Working a full time desk job, though it has some perks, definitely puts a damper on the free time I have to do the things I really want to do. Make art, exercise, spend time outside, travel, spend time with friends and family, the list goes on and on. Most nights after I finally get home I find I only have about 3 hours of time to do the things I’ve spent most of my day at the office thinking about. This is if I 1. don’t have any other plans and 2. don’t make dinner. What a bummer. I always want dinner! I know so many people live this daily life and I’m sure many have even less free time than this. I don’t have a family or even a pet to take care of! Though I do live with my boyfriend and it’s important to me that we spend quality time together as well. It’s crazy to me how much of our lives are spent taking care of obligations and not doing what we simply want to do or what makes us happy at our core. Maybe that topic is worth a totally different kind of post later on.
My point is, when I’m free from work or other obligations with some time to myself I like o try to make the most of it. I think it’s safe to say I’m a multitasker at heart and so if I can combine a couple things I’m passionate about into one little package, I’m all over it.

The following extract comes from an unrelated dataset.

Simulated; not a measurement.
{"formula": "Tb2Pd2Pb", "space_group": "P4/mbm", "property": "phonon spectrum", "method": {"name": "harmonic phonons by finite displacements in r²SCAN", "program": "Our DFT code for the forces and phonopy 4.13 for the interpolation, with our own scripts for the force constants and sums", "known_error": "In our tests on crystals that r²SCAN makes metals without moments, the entropy at 298 K was typically 2% from the measured one and at worst 13% too low (13 crystals), the highest optical frequency at Γ, without any longitudinal shift, typically 4% and at worst 14% (14), and the zone's boundary wasn't tested."}, "notes": ["The force constants are from frozen waves at 7 distinct wavevectors, on a superlattice that is at least 14 Å across.", "The electrons are smeared by 0.15 eV, which weakens any anomaly that comes from the Fermi surface.", "The sums over the modes are given whether or not the crystal survives to each temperature, and leave out anharmonicity, thermal expansion and the electrons' part.", "The sums also lack the part of the 4f electrons that are held in the core.", "The k-points can move a metal's low modes far: in our tests a denser mesh raised one by half in one metal, and made a large imaginary one real in another.", "An instability that the Fermi surface causes between the calculated wavevectors could be missed, as could a weak one to a uniform strain.", "The Debye temperature is that of a Debye spectrum with the same mean frequency, and can lie far from the usual one, which rests on the sound waves.", "The dispersion's lines are in the reciprocal axes of the conventional cell, and run from Γ up to the wave that doubles the primitive cell. A point with * is interpolated, which is least sure for the lowest branches, and can make a real mode imaginary.", "The vibrations are calculated without spin–orbit coupling, which can shift them with such heavy atoms.", "Our tests of these vibrations against measurement had no crystal with a partly filled 4f shell in the core.", "The remaining notes are on the crystal's structure and ground state.", "Tb is calculated as trivalent, with its 4f electrons held in the core, so their moment and levels are left out. Its PAW file is pslibrary's, regenerated with an added f projector that was set by agreement with VASP.", "The ground state's values with spin–orbit coupling are our DFT code's without it, plus the changes that VASP finds in r²SCAN, since our DFT code can't add it with our PAW files that hold 4f electrons in the core."], "structure": {"cell": {"a": 7.827, "c": 3.659}, "sites": [["Tb", "4g", 0.1731, 0.6731, 0], ["Pd", "4h", 0.3751, 0.8751, 0.5], ["Pb", "2b", 0, 0, 0.5]], "relaxed_in": "r²SCAN", "starting_structure": "a measured one from the Crystallography Open Database"}, "values": {"has_imaginary_modes": false, "highest_frequency_cm-1": 164, "optical_frequencies_at_gamma_cm-1": [49, 55, 55, 57, 58, 66, 72, 72, 73, 80, 80, 80, 90, 100, 100, 100, 102, 105, 105, 110, 110, 118, 118, 123, 125, 161, 164], "frequencies_at_zone_boundary_cm-1": {"Z": [24, 47, 49, 49, 66, 72, 72, 74, 74, 76, 77, 77, 83, 86, 86, 90, 90, 90, 98, 105, 107, 112, 112, 112, 127, 135, 135, 135, 159, 161], "X": [36, 36, 37, 37, 54, 54, 58, 58, 69, 69, 75, 75, 77, 77, 77, 77, 100, 100, 104, 104, 105, 105, 112, 112, 118, 118, 125, 125, 163, 163], "R": [37, 37, 52, 52, 66, 66, 72, 72, 77, 77, 84, 84, 84, 84, 88, 88, 89, 89, 90, 90, 109, 109, 123, 123, 124, 124, 134, 134, 161, 161], "A": [39, 39, 55, 55, 70, 70, 71, 71, 72, 72, 73, 73, 84, 84, 87, 87, 88, 88, 93, 93, 114, 114, 124, 124, 126, 126, 130, 130, 161, 161], "M": [42, 42, 44, 44, 46, 46, 55, 55, 71, 71, 72, 72, 72, 72, 85, 85, 103, 103, 104, 104, 106, 106, 110, 110, 115, 115, 121, 121, 161, 161]}, "dispersion_cm-1": {"(ζ, 0, 0)": {"ζ = 0": [0, 0, 0, 49, 55, 55, 57, 59, 66, 72, 72, 73, 80, 80, 80, 90, 100, 100, 100, 102, 105, 105, 110, 110, 118, 118, 123, 125, 161, 164], "ζ = 1/4*": [19, 20, 36, 47, 49, 54, 57, 58, 63, 70, 74, 74, 78, 78, 81, 93, 94, 101, 102, 103, 104, 107, 109, 113, 115, 121, 122, 126, 162, 164], "ζ = 1/2": [36, 36, 37, 37, 54, 54, 58, 58, 69, 69, 75, 75, 77, 77, 77, 77, 100, 100, 104, 104, 105, 105, 112, 112, 118, 118, 125, 125, 163, 163]}, "(ζ, ζ, 0)": {"ζ = 0": [0, 0, 0, 49, 55, 55, 57, 59, 66, 72, 72, 73, 80, 80, 80, 90, 100, 100, 100, 102, 105, 105, 110, 110, 118, 118, 123, 125, 161, 164], "ζ = 1/4*": [25, 27, 46, 47, 49, 53, 56, 57, 61, 70, 72, 74, 76, 78, 81, 90, 99, 99, 104, 104, 104, 107, 110, 113, 115, 120, 120, 126, 162, 163], "ζ = 1/2": [42, 42, 44, 44, 46, 46, 55, 55, 71, 71, 72, 72, 72, 72, 85, 85, 103, 103, 104, 104, 106, 106, 110, 110, 115, 115, 121, 121, 161, 161]}, "(0, 0, ζ)": {"ζ = 0": [0, 0, 0, 49, 55, 55, 57, 59, 66, 72, 72, 73, 80, 80, 80, 90, 100, 100, 100, 102, 105, 105, 110, 110, 118, 118, 123, 125, 161, 164], "ζ = 1/4*": [41, 41, 48, 57, 57, 58, 66, 69, 69, 71, 79, 83, 83, 83, 87, 93, 93, 93, 99, 99, 99, 100, 115, 115, 121, 121, 128, 128, 161, 163], "ζ = 1/2": [24, 47, 49, 49, 66, 72, 72, 74, 74, 76, 77, 77, 83, 86, 86, 90, 90, 90, 98, 105, 107, 112, 112, 112, 127, 135, 135, 135, 159, 161]}}, "density_of_states": {"bin_width_cm-1": 10, "percent_of_modes": [0, 0, 1, 3, 7, 9, 6, 16, 10, 11, 9, 10, 10, 2, 0, 0, 6]}, "mean_frequency_cm-1": 90, "mean_frequency_by_element_cm-1": {"Tb": 90, "Pd": 101, "Pb": 69}, "debye_temperature_of_the_mean_frequency_K": 173, "widest_gap_cm-1": 24, "branch_groups": [{"branches": 28, "range_cm-1": [0, 135], "kinetic_energy_percent": {"Tb": 42, "Pd": 36, "Pb": 21}}, {"branches": 2, "range_cm-1": [159, 164], "kinetic_energy_percent": {"Pd": 93}}], "zero_point_energy_meV_per_atom": 16.8, "vibrational_free_energy_meV_per_atom": {"50 K": 15, "100 K": 7, "200 K": -25, "298 K": -69, "600 K": -248, "1000 K": -546}, "vibrational_entropy_J_per_K_mol_atoms": {"50 K": 9.2, "100 K": 22.0, "200 K": 38.0, "298 K": 47.7, "600 K": 64.9, "1000 K": 77.6}, "isochoric_heat_capacity_J_per_K_mol_atoms": {"50 K": 14.8, "100 K": 21.5, "200 K": 24.0, "298 K": 24.5, "600 K": 24.8, "1000 K": 24.9}, "isochoric_specific_heat_at_298_K_J_per_g_K": 0.166, "mean_on_site_force_constant_N_per_m": {"Tb": 84, "Pd": 71, "Pb": 64}, "rms_displacement_along_one_axis_at_298_K_Å": {"Tb": 0.097, "Pd": 0.104, "Pb": 0.102}, "rms_displacement_along_one_axis_at_0_K_Å": {"Tb": 0.037, "Pd": 0.043, "Pb": 0.036}, "rms_displacement_by_axis_at_298_K_Å": {"Tb": {"c": 0.086, "perpendicular to c": 0.102}, "Pd": {"c": 0.115, "perpendicular to c": 0.098}, "Pb": {"c": 0.117, "perpendicular to c": 0.093}}}, "ground_state": {"method": "r²SCAN", "program": "our DFT code", "energy_above_hull_meV_per_atom": 0, "magnetic_order_without_4f_moments": "none"}, "notes_on_the_results": {"notes": ["The zone's boundary is listed only where a wave doubles the cell. The softest mode there has 60% of its kinetic energy on Pd and 40% on Tb. Pd moves furthest."]}, "run_times": {"this_property": ["Our DFT code, r²SCAN single point (10 atoms, 512 k-points): 46 s on 4 vCPUs (Intel Xeon).", "Our DFT code, r²SCAN single point, 33 runs: from 29 s (10 atoms, 512 k-points) to 11 min (40 atoms, 128 k-points) on 16 vCPUs, summing to 2.2 h.", "phonopy, phonon spectrum and thermal properties from given force constants (10 atoms): 1 s on 4 vCPUs (Intel Xeon).", "phonopy, phonon density of states from given force constants (10 atoms): 1 s on 4 vCPUs (Intel Xeon).", "phonopy, phonon dispersion from given force constants (10 atoms): 1 s on 4 vCPUs (Intel Xeon).", "Together these used 35 vCPU-hours."]}}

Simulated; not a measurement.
{"series": "A free film of polar orthorhombic (Pca2₁) Hf0.5Zr0.5O2 with (111) faces, 5 layers of cations thick, at its crystal's own lattice, with n × (F⁻ added on the polarisation's positive face and O replaced by F on its negative one) in the cell", "what_changes": "the number n", "about": "These values are gathered from the members' own records, and the series may have further members that aren't given here. A pair of members is compared in the methods that have both. The methods disagree on it if two put it in opposite orders, each by more than any stated margin, and it's otherwise too close to tell if one is within that margin. Signs are counted likewise. A percentage is null where the mean size is within the margin. Agreement between methods doesn't show that they're right.", "quantities": [{"quantity": "the film's energy over the compound's usual crystal, against free HF and H2O at 0 K, in meV per cation", "methods_and_checks": ["Single points, in VASP unless another code is named, on r²SCAN+rVV10 structures that the learned potential PET-MAD searched, at 0 K with static nuclei. One-shot HSE06 is HSE06's energy and levels on r²SCAN+rVV10's orbitals, without self-consistency. It hasn't been checked against measurements. A search with twice the effort, from another seed, found a lower form, by over 0.02 J/m², in 4 of 34 films with an ending or moved ions that keep their phase. The largest gain was 0.09 J/m², or 8% of their mean surface energy."], "members": [{"member": "n = 1", "r²SCAN+rVV10": 337.9, "r²SCAN": 289.5, "PBEsol": 284.6, "LDA": 325.9, "one-shot HSE06": 281.9}, {"member": "n = 2", "note": "A film that fails our marks for this phase is 0.09 J/m² lower in r²SCAN+rVV10. Its faces have over 11 μC/cm² of uncancelled charge.", "r²SCAN+rVV10": 227.5, "r²SCAN": 189.8, "PBEsol": 193.7, "LDA": 210.7, "one-shot HSE06": 203.7}], "agreement": {"margin": 3.0, "all methods": {"on_each_member's_sign": {"agree": 2, "disagree": 0}, "on_each_pair's_order": {"agree": 1, "disagree": 0}}, "r²SCAN against r²SCAN+rVV10": {"on_each_member's_sign": {"agree": 2, "disagree": 0}, "on_each_pair's_order": {"agree": 1, "disagree": 0}, "mean_difference": -43.0, "mean_absolute_difference_as_percent_of_the_mean_size": 15.2, "mean_absolute_difference_in_changes_between_members_as_percent_of_their_mean_size": 9.7}, "PBEsol against r²SCAN+rVV10": {"on_each_member's_sign": {"agree": 2, "disagree": 0}, "on_each_pair's_order": {"agree": 1, "disagree": 0}, "mean_difference": -43.5, "mean_absolute_difference_as_percent_of_the_mean_size": 15.4, "mean_absolute_difference_in_changes_between_members_as_percent_of_their_mean_size": 17.7}, "LDA against r²SCAN+rVV10": {"on_each_member's_sign": {"agree": 2, "disagree": 0}, "on_each_pair's_order": {"agree": 1, "disagree": 0}, "mean_difference": -14.4, "mean_absolute_difference_as_percent_of_the_mean_size": 5.1, "mean_absolute_difference_in_changes_between_members_as_percent_of_their_mean_size": 4.3}, "one-shot HSE06 against r²SCAN+rVV10": {"on_each_member's_sign": {"agree": 2, "disagree": 0}, "on_each_pair's_order": {"agree": 1, "disagree": 0}, "mean_difference": -39.9, "mean_absolute_difference_as_percent_of_the_mean_size": 14.1, "mean_absolute_difference_in_changes_between_members_as_percent_of_their_mean_size": 29.2}}}, {"quantity": "the film's gap, in eV", "methods_and_checks": ["Single points, in VASP unless another code is named, on r²SCAN+rVV10 structures that the learned potential PET-MAD searched, at 0 K with static nuclei. One-shot HSE06 is HSE06's energy and levels on r²SCAN+rVV10's orbitals, without self-consistency. The crystals' ionisation energies in HSE06, one-shot or self-consistent, against 9 from photoemission on oxides and GaN: 7% off on average (our mark is 10%), and 3 are too large in size; the changes between them are 71% off (mark 50%), and 24 of 27 go the right way. This missed our marks. A search with twice the effort, from another seed, found a lower form, by over 0.02 J/m², in 4 of 34 films with an ending or moved ions that keep their phase. The largest gain was 0.09 J/m², or 8% of their mean surface energy. One-shot gaps are wider than self-consistent ones by 10% in TiO2, 33% in CeO2, and within 5% of them in our other compounds that had both."], "members": [{"member": "n = 1", "r²SCAN+rVV10": 4.3, "one-shot HSE06": 5.54}, {"member": "n = 2", "note": "A film that fails our marks for this phase is 0.09 J/m² lower in r²SCAN+rVV10. Its faces have over 11 μC/cm² of uncancelled charge.", "r²SCAN+rVV10": 4.13, "one-shot HSE06": 5.34}], "agreement": {"margin": 0.05, "one-shot HSE06 against r²SCAN+rVV10": {"on_each_member's_sign": {"agree": 2, "disagree": 0}, "on_each_pair's_order": {"agree": 1, "disagree": 0}, "mean_difference": 1.23, "mean_absolute_difference_as_percent_of_the_mean_size": 29.1, "mean_absolute_difference_in_changes_between_members_as_percent_of_their_mean_size": 17.6}}}, {"quantity": "the energy of the change from the bare film, against free HF and H2O at 0 K, in eV for each pair of charges", "methods_and_checks": ["Single points, in VASP unless another code is named, on r²SCAN+rVV10 structures that the learned potential PET-MAD searched, at 0 K with static nuclei. One-shot HSE06 is HSE06's energy and levels on r²SCAN+rVV10's orbitals, without self-consistency. It hasn't been checked against measurements. A search with twice the effort, from another seed, found a lower form, by over 0.02 J/m², in 4 of 34 films with an ending or moved ions that keep their phase. The largest gain was 0.09 J/m², or 8% of their mean surface energy."], "members": [{"member": "n = 1", "r²SCAN+rVV10": -3.433, "r²SCAN": -3.312, "PBEsol": -3.062, "LDA": -3.359, "one-shot HSE06": -3.023}, {"member": "n = 2", "note": "A film that fails our marks for this phase is 0.09 J/m² lower in r²SCAN+rVV10. Its faces have over 11 μC/cm² of uncancelled charge.", "r²SCAN+rVV10": -2.822, "r²SCAN": -2.653, "PBEsol": -2.441, "LDA": -2.831, "one-shot HSE06": -2.294}], "agreement": {"margin": 0.03, "all methods": {"on_each_member's_sign": {"agree": 2, "disagree": 0}, "on_each_pair's_order": {"agree": 1, "disagree": 0}}, "r²SCAN against r²SCAN+rVV10": {"on_each_member's_sign": {"agree": 2, "disagree": 0}, "on_each_pair's_order": {"agree": 1, "disagree": 0}, "mean_difference": 0.145, "mean_absolute_difference_as_percent_of_the_mean_size": 4.6, "mean_absolute_difference_in_changes_between_members_as_percent_of_their_mean_size": 7.9}, "PBEsol against r²SCAN+rVV10": {"on_each_member's_sign": {"agree": 2, "disagree": 0}, "on_each_pair's_order": {"agree": 1, "disagree": 0}, "mean_difference": 0.376, "mean_absolute_difference_as_percent_of_the_mean_size": 12.0, "mean_absolute_difference_in_changes_between_members_as_percent_of_their_mean_size": 1.6}, "LDA against r²SCAN+rVV10": {"on_each_member's_sign": {"agree": 2, "disagree": 0}, "on_each_pair's_order": {"agree": 1, "disagree": 0}, "mean_difference": 0.0325, "mean_absolute_difference_as_percent_of_the_mean_size": 1.3, "mean_absolute_difference_in_changes_between_members_as_percent_of_their_mean_size": 13.6}, "one-shot HSE06 against r²SCAN+rVV10": {"on_each_member's_sign": {"agree": 2, "disagree": 0}, "on_each_pair's_order": {"agree": 1, "disagree": 0}, "mean_difference": 0.469, "mean_absolute_difference_as_percent_of_the_mean_size": 15.0, "mean_absolute_difference_in_changes_between_members_as_percent_of_their_mean_size": 19.3}}}, {"quantity": "the vacuum's level beside the polarisation's negative face, over that beside its positive one, in eV", "methods_and_checks": ["Single points, in VASP unless another code is named, on r²SCAN+rVV10 structures that the learned potential PET-MAD searched, at 0 K with static nuclei. One-shot HSE06 is HSE06's energy and levels on r²SCAN+rVV10's orbitals, without self-consistency. It hasn't been checked against measurements. A search with twice the effort, from another seed, found a lower form, by over 0.02 J/m², in 4 of 34 films with an ending or moved ions that keep their phase. The largest gain was 0.09 J/m², or 8% of their mean surface energy."], "members": [{"member": "n = 1", "r²SCAN+rVV10": -0.49, "r²SCAN": -0.5, "PBEsol": -0.44, "LDA": -0.42}, {"member": "n = 2", "note": "A film that fails our marks for this phase is 0.09 J/m² lower in r²SCAN+rVV10. Its faces have over 11 μC/cm² of uncancelled charge.", "r²SCAN+rVV10": -0.12, "r²SCAN": -0.12, "PBEsol": -0.11, "LDA": -0.11}], "agreement": {"margin": 0.05, "all methods": {"on_each_member's_sign": {"agree": 2, "disagree": 0}, "on_each_pair's_order": {"agree": 1, "disagree": 0}}, "r²SCAN against r²SCAN+rVV10": {"on_each_member's_sign": {"agree": 2, "disagree": 0}, "on_each_pair's_order": {"agree": 1, "disagree": 0}, "mean_difference": -0.005, "mean_absolute_difference_as_percent_of_the_mean_size": 1.6, "mean_absolute_difference_in_changes_between_members_as_percent_of_their_mean_size": 2.7}, "PBEsol against r²SCAN+rVV10": {"on_each_member's_sign": {"agree": 2, "disagree": 0}, "on_each_pair's_order": {"agree": 1, "disagree": 0}, "mean_difference": 0.03, "mean_absolute_difference_as_percent_of_the_mean_size": 9.8, "mean_absolute_difference_in_changes_between_members_as_percent_of_their_mean_size": 10.8}, "LDA against r²SCAN+rVV10": {"on_each_member's_sign": {"agree": 2, "disagree": 0}, "on_each_pair's_order": {"agree": 1, "disagree": 0}, "mean_difference": 0.04, "mean_absolute_difference_as_percent_of_the_mean_size": 13.1, "mean_absolute_difference_in_changes_between_members_as_percent_of_their_mean_size": 16.2}}}, {"quantity": "the polar shift in the film's middle, as a percentage of the crystal's", "methods_and_checks": ["Single points, in VASP unless another code is named, on r²SCAN+rVV10 structures that the learned potential PET-MAD searched, at 0 K with static nuclei. One-shot HSE06 is HSE06's energy and levels on r²SCAN+rVV10's orbitals, without self-consistency. It hasn't been checked against measurements. A search with twice the effort, from another seed, found a lower form, by over 0.02 J/m², in 4 of 34 films with an ending or moved ions that keep their phase. The largest gain was 0.09 J/m², or 8% of their mean surface energy."], "members": [{"member": "n = 1", "r²SCAN+rVV10": 103.0}, {"member": "n = 2", "note": "A film that fails our marks for this phase is 0.09 J/m² lower in r²SCAN+rVV10. Its faces have over 11 μC/cm² of uncancelled charge.", "r²SCAN+rVV10": 181.0}]}]}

In the past year or so I’ve found great joy in taking a small field kit with me along on walks and hikes so I can paint while I’m out. When I know I’ve set aside the time to stop along the way and dedicate an hour or so to sitting and observing one specific section of the trail it puts me in a totally different state of mind. I find myself paying better attention to my surroundings. Looking more closely at the light and colors, listening to the sounds and taking in the smells. It’s really almost meditative.
Aside from all of that, I also think it’s really important to paint from life. Something that I’m not often able to do, or very comfortable doing frankly. Painting from life is a whole other beast in the world of art. Light changes, perspective changes with just a small tilt of your head, or adjustment of your seat, clouds shift, people come and go if you’re painting a street scene. It’s rough and easy to become confused and overwhelmed. For me anyway.
I really have no formal plein air training, and by “really” I mean I have absolutely zero plein air training. That’s going to change though, as I’m taking a landscape painting class this summer that I am so so excited for! I’m sure I will report back on that after things get rolling. For those who may not be familiar, “plein air” painting simply means to create a work of art outside, it’s a french term that means “open air.”
I find the more I practice setting time aside to paint on trail and through my travels, the more comfortable I become and the quicker my piece will come together. Already, I’ve found that I’m able to get my first wash or two down pretty swiftly without much hesitation, making my decision making for painting in the details a little easier. It’s nice to feel things begin to click and that’s just a testament to practice making perfect… though perfection is not a real thing in my mind.
As a person who always wants to do it all and use every second of my day to be productive this little combination of two things I love has really had a positive affect on my evenings and free time. I’m able to get outside, be a active and create and practice my art! I’m not yet creating masterpieces out there but maybe that will come with time. The important thing for now is being in nature and painting as much as I can.